ValueError: operands could not be broadcast together with shapes (480,132) (960,1280) (960,1280)

RyuseiiSama commented 3 months ago

Hello! I chanced upon this study and was just fiddling around trying to apply it to my own objects.

Steps taken: 1) Followed your instructions to setup 2) Ran os_tog.ipynb with your sample images, succeeded 3) Reran using my own sample images, each as .jpeg and .png (not sure if its relevant), particularly this cell:

target_object = "marker"
target_task = "handover"

scene_img = cv2.imread("../samples/test2.jpeg")
scene_img = cv2.cvtColor(scene_img, cv2.COLOR_BGR2RGB)

grasps = framework.get_prediction(scene_img, target_object, target_task)

4) Got this output:

[INFO] Found object 'marker' in database.
Attempting K=10
Using KMeans - PyTorch, Cosine Similarity, No Elbow
Output centroids are normalized
used 3 iterations (0.0083s) to cluster 26 items into 10 clusters
Generating Saliency mask
Attempting K=80
Using KMeans - PyTorch, Cosine Similarity, No Elbow
Output centroids are normalized
used 9 iterations (0.022s) to cluster 832 items into 80 clusters
Attempting K=80
Using KMeans - PyTorch, Cosine Similarity, No Elbow
Output centroids are normalized
used 8 iterations (0.0058s) to cluster 393 items into 80 clusters
Starting processing of the affordances

And this error:

    "name": "ValueError",
    "message": "operands could not be broadcast together with shapes (480,132) (960,1280) (960,1280) ",
    "stack": "---------------------------------------------------------------------------
ValueError                                Traceback (most recent call last)
Cell In[13], line 7
      4 scene_img = cv2.imread(\"../samples/test2.jpeg\")
      5 scene_img = cv2.cvtColor(scene_img, cv2.COLOR_BGR2RGB)
----> 7 grasps = framework.get_prediction(scene_img, target_object, target_task)

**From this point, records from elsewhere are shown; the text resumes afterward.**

First-principles data

With LAK on r2SCAN geometries, we obtain for a Ga atom (bonded to 4 O at 1.81 to 1.89 Å) (the 4th highest in coupling of 4 such) in low-density a-InGaZnO₄ (ρ = 4.75 g/cm³) (quenched sample no. 8, free of defects) (remark: such values missed their lab check; a learned potential made the glass) a quadrupole coupling C_Q of ⁷¹Ga of -13.9 MHz. With LAK on r2SCAN geometries, we obtain for a Ga atom (bonded to 4 O; to 5 O without the defect; 2.20 Å from the defect) at an O vacancy holding one H (charge +1; as H on metal; the missing O was bonded to 3 Ga; nearest metals Ga at 1.7 Å, Ga at 1.8 Å, Ga at 2.2 Å, Ga at 3.5 Å and Ga at 3.5 Å) in amorphous Ga-Zn oxide (Ga:Zn = 5:1) (remark: such values missed their lab check; a learned potential made the glass) a quadrupole coupling C_Q of ⁷¹Ga of 24.7 MHz.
{"formula": "rock-salt TiC", "case": "+1.5% uniaxial strain along [110]", "measured": "unstrained TiC (Fm-3m): volume 10.13 Å³/atom (diffraction)", "xc": "MEAM (force field)", "atomic volume [Å3/atom]": 10.9}
{"formula": "zinc-blende GaN", "case": "+2.4% biaxial strain in the (110) plane", "measured": "unstrained GaN (P63mc): volume 11.52 Å³/atom (diffraction)", "xc": "r²SCAN+D4", "atomic volume [Å3/atom]": 11.7}
{"formula": "V2Sn", "sg": "I4/mmm", "case": "at 6 GPa", "xc": "r²SCAN+SOC", "atomic volume [Å3/atom]": 15.1}
{"formula": "AgMg2AlTe4", "sg": "I-42m", "case": "at 1.5 GPa", "xc": "HSE06 hybrid DFT", "atomic volume [Å3/atom]": 31.2}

Calculated properties

compound	symmetry	system	theory	calculated electronic band gap [eV]
AuCHf2	R3m	on the lattice of Nb2AuC	r2SCAN+SOC	0.00
AlBa2BiO6	Fm-3m	on the lattice of Ba2ScBiO6	hybrid DFT (HSE06)	0.31
Cu5NiPt2	I4/mmm	-	BEEF-vdW	0.00
AuBiRb2	Cmcm	on the lattice of Rb2AgBi	DD-PBE0	1.33
CsFH2Na2	Immm	-	hybrid DFT (HSE06)	3.75
Au4Ga3Hf4In	P-43m	at 3 GPa	hybrid DFT (HSE06)	0.77
Mo3NbTaW	Cmm2	-	rev-vdW-DF2	0.00
Ba2H6Mg	P-3m1	on the lattice of Sr2MgH6	DSH	4.42
CO2	C2	-3% biaxial strain in the (001) plane, other dimensions held	AM05	7.94
NaRbSeTe	P3m1	-	N12-SX	0.99
InAl2BN4	P-42m	-	revTPSS	1.98
BiP2RbZn4	R-3m	on the lattice of RbCd4P2Bi	hybrid DFT (HSE06)	0.00
BeMgTe3Zn	P3m1	-	hybrid DFT (HSE06)	2.81
Cd3GeI8	R-3m	+1% biaxial strain in the (0001) plane, other dimensions held	rMS-RPBEl	2.00
AlBP2	P-4m2	-	r2SCAN0	2.21
Mn3Nb2V	P4/mmm	+3% biaxial strain in the (110) plane, other dimensions held	r2SCAN+rVV10	0.00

Simulation summary

- body-centered cubic thorium: r²SCAN cell volume per atom 32.5 Å^3/atom [experiment: volume = 34.71 Å³/atom (diffraction)]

| formula | symmetry | case | method | remark | result | measured |
|---|---|---|---|---|---|---|
| ScGaN2 | P4/mmm | - | DFT (PBEsol) | - | density 5.681 g/cm³; mean distance to the nearest neighbour 2.179 Å; lattice constant a 3.082 Å; lattice constant c 4.392 Å; mean distance from the Ga site to its 6 nearest neighbours 2.185 Å | - |
| B2 TiCu | - | - | DFT-LDA | doubtful: it includes the strain energy of another functional's geometry | energy relative to the C2/m structure -67.79 meV/atom | - |
| HfTi3O8 | Immm | +2.25% biaxial strain in the (001) plane | PET-OMat-S (machine-learned potential) | - | volume 11.6 Å³/atom | - |
| Ca2N | R-3m | - | r²SCAN+D3(BJ) | - | density 2.212 g/cm³; mean distance to the nearest neighbour 2.417 Å; lattice constant a 3.583 Å; lattice constant c 19.07 Å; mean distance from the Ca site to its 3 nearest neighbours 2.417 Å | a = 3.62 Å |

File ~/Desktop/os_tog/os_tog/os_tog/framework.py:68, in OS_TOG.get_prediction(self, scene_img, target_object, target_task)
     66 if self.cfg.MULTI_REF_AFF: # align affordance to object through rotations
     67     ref_aff, ref_img = self.get_nearest_affordance(ref_aff, ref_img, scene_img, (pred_mask[obj_idx], pred_boxes[obj_idx]))
---> 68 pred_aff = self.get_affordance_recognition_predictions(ref_img, ref_aff, scene_img, (pred_mask[obj_idx], pred_boxes[obj_idx]))
     70 grasps = self.get_valid_grasps(scene_img, pred_aff)    
     71 return grasps[0] # return final grasp

File ~/Desktop/os_tog/os_tog/os_tog/framework.py:268, in OS_TOG.get_affordance_recognition_predictions(self, ref_img, ref_aff, obs_img, segm_preds)
    266 if self.cfg.VISUALIZE:
    267     visualize(np.array(ref_img), masks=np.asarray([ref_aff]), title=\"Reference Affordance\", figsize=(5,5)) # may be rotate if u chose MULTI_REF_AFF=True in cfg
--> 268     visualize(obs_img, masks=np.asarray([uncrop_mask]), title=\"Affordance Prediction\", figsize=(5,5))
    269 return uncrop_mask

File ~/Desktop/os_tog/os_tog/os_tog/utils.py:51, in visualize(image, boxes, masks, class_ids, grasps, figsize, ax, title)
     49 if masks is not None:
     50     mask = masks[i, :, :]
---> 51     masked_image = apply_mask(masked_image, mask, color)
     53 # plot grasps
     54 if grasps is not None:

File ~/Desktop/os_tog/os_tog/os_tog/utils.py:123, in apply_mask(image, mask, color, alpha)
    121 \"\"\"Apply a binary mask to an image.\"\"\"
    122 for c in range(3):
--> 123     image[:, :, c] = np.where(mask == 1,
    124                               image[:, :, c] *
    125                               (1 - alpha) + alpha * color[c] * 255,
    126                               image[:, :, c])
    127 return image

File <__array_function__ internals>:180, in where(*args, **kwargs)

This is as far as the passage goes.